__Task instructions__
According to the article on data essentials for machine learning below, to what amount does IDC predict the big data business and business analytics market will grow in 2020?

__Document section__
Data essentials for effective Machine Learning

Published in

Applied Artificial Intelligence

8 min readJan 30, 2019

Amsterdam AI — Panel discussion about Data Access, Data Quality and Data Cleanup

Whichever industry we are observing right now, we will most certainly come across a story about how “data” is changing the face of the world. We have already created more data in the past couple of years than in the entire history of humankind. Predicted for 2020, every person in the world will be creating 7MBs of data every second. Researchers say the adoption of big data technologies is unlikely to slow anytime soon. IDC predicts that the big data business and business analytics market will increase from $130.1 billion this year to more than $203 billion in 2020. This article summarizes a panel discussion from Amsterdam AI in 2018 and uses the expert opinion of panelists to understand the essentials of big data for both corporates and start-ups that work within this sphere.

Data is a collection of facts (numbers, words, measurements, observations etc.) that have been translated into a form that computers can process. Big Data refers to vast and voluminous data sets that may be structured or unstructured. These data sets are so voluminous that traditional data processing software just can’t manage them. The continuous development in the digital era shows the true importance of big data and how it can be utilized to reach a new business problem you wouldn’t have been able to tackle before (read Oracle’s definition of Big Data if you want more info).

At Amsterdam AI in 2018, we’ve had the chance to listen to expert opinions regarding data access, data quality, and in between some tips regarding data clean-up.

__Provided data__

DFT results

compound, space group, case, theory, remark, result
tetragonal NbSiSe, "P4/nmm, no. 129", "two-dimensional crystal, 1-layer", PBEsol+DMFT, -, largest lasting moment of a d shell in the paramagnet 0.060 μB; largest instantaneous moment of a d shell 1.702 μB; mass enhancement of the quasiparticles 1.089
monoclinic Sc5SiS5, "C2/m, no. 12", "neutral vacancy on the scandium sublattice (site 3 of 3), relative to the pure elements, supercell of 44 atoms", PET-OMAD-S (machine-learned potential), -, formation energy 4.43 eV
Os2B3, P63/mmc, "(10-10) surface, 7.6 Å film", DFT-HSE06, -, calculated band gap 0.00 eV
rhombohedral Nb2Zn3Ga, "R-3m, no. 166", "scandium atom occupying a niobium lattice site, 1 out of 8", DFT-PBEsol, -, substitution energy -0.23 eV
(110)-oriented orthorhombic Nb2W2Mo surface, "Fmm2, no. 42", 9.1 Å slab, DFT-r2SCAN, -, surface energy 3.14 J/m2
cubic HfCo2, "Fd-3m, no. 227", "nickel atom occupying a cobalt lattice site, 1 out of 16", DFT-PBEsol, doubtful, net spin moment of the cell 4.851 μB
B4PAs2Sb, Pmm2, "neutral P interstitial, 64-atom cell", DFT-PBEsol, "doubtful: the moment doesn't fit the electron count, so bands are partly filled on this k-mesh", net spin moment of the cell 0.569 μB; largest spin moment on one atom 0.047 μB
NiIn3, P42/mnm, -, DFT-r2SCAN, -, density 7.914 g/cm³; mean distance to the nearest neighbour 2.618 Å; lattice constant a 6.845 Å; lattice constant c 7.221 Å; mean distance from Ni to its 9 nearest neighbours 2.706 Å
Compound  Space group  Theory  Remark  Calculated band gap [eV]
K₃NbO₂S₂  #42  HSEsol  -  4.19
Mn₃Sb₂As  #63  r²SCAN  -  0.00
LaYO₂(C₂O₄)  #8  HSE  -  4.44
Na2AgYCl6  R-3  HSE  -  5.23
AgCuCl₄  #2  HSE  -  1.22
Th₂AsON  #156  HSE  -  1.50
K₂PtAs₂  #63  HSE  -  0.95
HoRhCuSi2  I-4m2  r²SCAN  4f levels left out  0.00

__Task result__
More than $203 billion